SFB 1313 Pretty Porous Science Lecture #24 "Rarefaction slip phenomena in helium and air as investigated within a micro-scale viscous disk pump with surface roughness" by Phillip Ligrani

October 11, 2022

The SFB 1313 "Pretty Porous Science Lecture" #24 will be given by Phillip Ligrani (University of Alabama, USA) | 11 October 2022 | 2 pm CET

We are pleased to announce that Phillip Ligrani, professor at the Department of Mechanical and Aerospace Engineering, University of Alabama (USA), will give the SFB 1313 "Pretty Porous Science Lecture" #24. His talk will be on "Rarefaction slip phenomena in helium and air as investigated within a micro-scale viscous disk pump with surface roughness".

Date: Tuesday, 11 October 2022
Time: 2:00 pm CET
Speaker: Prof.

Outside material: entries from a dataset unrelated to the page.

Relaxed crystal structures

BaAl2ZrO6 (I4/mmm), relaxed in r2SCAN:
{"group": "I4/mmm", "cell": {"a": 7.655, "c": 7.23}, "sites": [["Ba", "4c", 0, 0.5, 0], ["Al", "8f", 0.25, 0.25, 0.25], ["Zr", "2a", 0, 0, 0], ["Zr", "2b", 0, 0, 0.5], ["O", "8h", 0.1995, 0.1995, 0], ["O", "16n", 0, 0.2286, 0.2952]]}

BaAl2ZrO6 (C2/c), relaxed in r2SCAN:
{"group": "C2/c", "cell": {"a": 10.18, "b": 9.562, "c": 5.748, "beta": 104.6}, "sites": [["Ba", "4e", 0, 0.323, 0.25], ["Zr", "4e", 0, 0.9, 0.25], ["Al", "8f", 0.2855, 0.0885, 0.2003], ["O", "8f", 0.1047, 0.0757, 0.1196], ["O", "8f", 0.3605, 0.2551, 0.2757], ["O", "8f", 0.3424, 0.0109, -0.0336]]}

BaAl2ZrO6 (Pbcn), relaxed in r2SCAN:
{"group": "Pbcn", "cell": {"a": 9.945, "b": 9.531, "c": 5.652}, "sites": [["Ba", "4c", 0, 0.3271, 0.25], ["Zr", "4c", 0, 0.1024, 0.75], ["Al", "8d", 0.2807, 0.0893, 0.1559], ["O", "8d", 0.1039, 0.0787, 0.0868], ["O", "8d", 0.3604, 0.2569, 0.1434], ["O", "8d", 0.34, 1.0148, 0.4202]]}

BaAl2ZrO6 (C2/c), relaxed in r2SCAN:
{"group": "C2/c", "cell": {"a": 5.691, "b": 9.843, "c": 20.31, "beta": 95.91}, "sites": [["Ba", "8f", 0.2389, 0.0798, 0.4422], ["Zr", "4e", 0, 0.248, 0.25], ["Zr", "4e", 0, 0.5932, 0.25], ["Al", "8f", 0.7158, 0.9127, 0.39], ["Al", "8f", 0.2272, 0.7428, 0.3972], ["O", "8f", 0.2327, 0.1326, 0.3097], ["O", "8f", 0.6292, 0.9242, 0.306], ["O", "8f", 0.227, 0.7227, 0.3114], ["O", "8f", 0.4839, 0.3353, 0.4194], ["O", "8f", 0.7298, 0.0748, 0.4287], ["O", "8f", 0.4913, 0.8269, 0.4283]]}

BaAl2ZrO6 (C2/c), relaxed in r2SCAN:
{"group": "C2/c", "cell": {"a": 9.832, "b": 5.682, "c": 20.417, "beta": 98.37}, "sites": [["Ba", "8f", 0.1521, 0.5767, 0.194], ["Zr", "8f", 0.4221, 0.2386, -0.0006], ["Al", "8f", 0.3026, 0.0801, 0.1389], ["Al", "8f", 0.4741, 0.572, 0.1452], ["O", "8f", 0.0585, 0.5386, 0.0625], ["O", "8f", 0.2657, 0.1343, 0.0547], ["O", "8f", 0.4675, 0.5455, 0.059], ["O", "8f", 0.8896, 0.3236, 0.1697], ["O", "8f", 0.1517, 0.0798, 0.1773], ["O", "8f", 0.399, 0.3201, 0.1764]]}

SrAl2ZrO6 (C2/c), relaxed in r2SCAN:
{"group": "C2/c", "cell": {"a": 10.113, "b": 9.293, "c": 5.662, "beta": 105.15}, "sites": [["Sr", "4e", 0, 0.3258, 0.25], ["Zr", "4e", 0, 0.8999, 0.25], ["Al", "8f", 0.2891, 0.0895, 0.2173], ["O", "8f", 0.1066, 0.0848, 0.1266], ["O", "8f", 0.3645, 0.2578, 0.3106], ["O", "8f", 0.3496, 0.0193, -0.0218]]}

SrAl2ZrO6 (P-1), relaxed in r2SCAN:
{"group": "P-1", "cell": {"a": 5.591, "b": 5.647, "c": 9.989, "alpha": 101.77, "beta": 84.95, "gamma": 119.6}, "sites": [["Sr", "2i", 0.3473, 0.1566, 0.3862], ["Zr", "2i", 0.339, 0.6841, -0.0016], ["Al", "2i", 0.675, 0.7884, 0.2862], ["Al", "2i", 1.0136, 0.4716, 0.3014], ["O", "2i", 0.4268, 0.0506, 0.1312], ["O", "2i", 0.6191, 0.6546, 0.1131], ["O", "2i", 0.012, 0.4573, 0.1236], ["O", "2i", 0.8889, 0.1429, 0.3405], ["O", "2i", 0.8086, 0.6269, 0.3686], ["O", "2i", 0.3539, 0.6927, 0.3676]]}

BaAl2ZrO6 (P-1), relaxed in r2SCAN:
{"group": "P-1", "cell": {"a": 5.777, "b": 6.931, "c": 7.393, "alpha": 111.34, "beta": 90.11, "gamma": 100.05}, "sites": [["Ba", "2i", 0.2177, 0.3445, 0.1425], ["Al", "2i", 0.3057, 0.7885, 0.685], ["Al", "2i", 0.3069, 0.8475, 0.1608], ["Zr", "2i", 0.1945, 0.2315, 0.6077], ["O", "2i", 0.0381, 0.6985, 0.1854], ["O", "2i", 0.1104, 0.9015, 0.5916], ["O", "2i", 0.2565, 0.5132, 0.5807], ["O", "2i", 0.2623, 0.863, 0.9336], ["O", "2i", 0.3922, 0.1096, 0.3384], ["O", "2i", 0.4691, 0.2847, 0.8105]]}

Phillip Ligrani, University of Alabama, Huntsville (USA) 
Lecture title:  "Rarefaction slip phenomena in helium and air as investigated within a micro-scale viscous disk pump with surface roughness".
Place: The lecture will take place in hybrid form on site. Pfaffenwaldring 31, seminary room 1.103 and via WebEx.
If you are interested in an online participation in the lecture, please contact melanie.lipp@iws.uni-stuttgart.de

Abstract

Slip phenomena are investigated and induced by surface roughness and rarefaction using helium and air within a micro-scale viscous disk pump. Within this device, flow motion is induced by rotation within C-shaped fluid chamber passages formed between a rotating disk and a stationary surface. Accommodation coefficients are determined in a unique manner from experimental results and analysis based on the Navier-Stokes equations. Results from two sets of experiments are described. For the first set of experiments, the fluid chamber passage height ranges from 6.85 m to 29.2 m to give Knudsen numbers from 0.0025 to 0.031 for air and helium. In all cases, roughness size is large compared to molecular mean free path. When channel height is defined at the tops of the roughness elements, slip is believed to be a result of rarefaction as well as fluid shear. With this arrangement, tangential accommodation coefficients decrease and slip velocity magnitudes increase, at a particular value of Knudsen number, as the level of surface roughness increases. When channel height is defined midway between the crests and troughs of the roughness elements, non-dimensional pressure rise data show little or no dependence upon the level of disk surface roughness and working fluid. In addition, slip is largely independent of surface roughness magnitude and mostly due to rarefaction.

The second set of experiments, based upon more recent experimental measurements and analysis, provide additional new information regarding the effects of flow passage height, rotational speed, surface roughness texture size and arrangement, gas species, and volumetric flow rate on rarefaction slip phenomena. Employed are flow passage heights of 9.8 μm, 19.9 μm, and 40.5 μm. Analytic results are included which illustrate local time-averaged velocity variations with radial and normal coordinates, including alterations due to locally reversed flow which becomes more prevalent as the overall volumetric flow rate approaches zero. Also presented are slip velocity magnitudes and accommodation coefficient magnitudes for a range of experimental conditions, which include Knudsen numbers from 0.0075 to 0.021, Reynolds numbers based upon slip velocity and molecular mean free path from 1.15x10-6 to 9.66x10-6, and Reynolds numbers based upon mean flow velocity and flow passage height from 5.6 to 416. In general, variations of slip velocity and accommodation coefficient magnitudes are consistent with flow physics changes which are associated with the presence of surface roughness, changes of disk rotational speed, and different gas species. More complex variations with different levels of average roughness height provide evidence that the character and distribution of surface roughness characteristics also influence near-wall flow behavior and associated slip velocity magnitudes. Even though slip velocity values show trends consistent with expected flow physics changes which are associated with different flow passage heights, accommodation coefficients show inconsistent quantitative trends as flow passage height is altered. Such contradictory characteristics provide an opportunity for the development of an improved analytic model which gives a more physically realistic representation of rarefaction slip flow characteristics within dilute gases.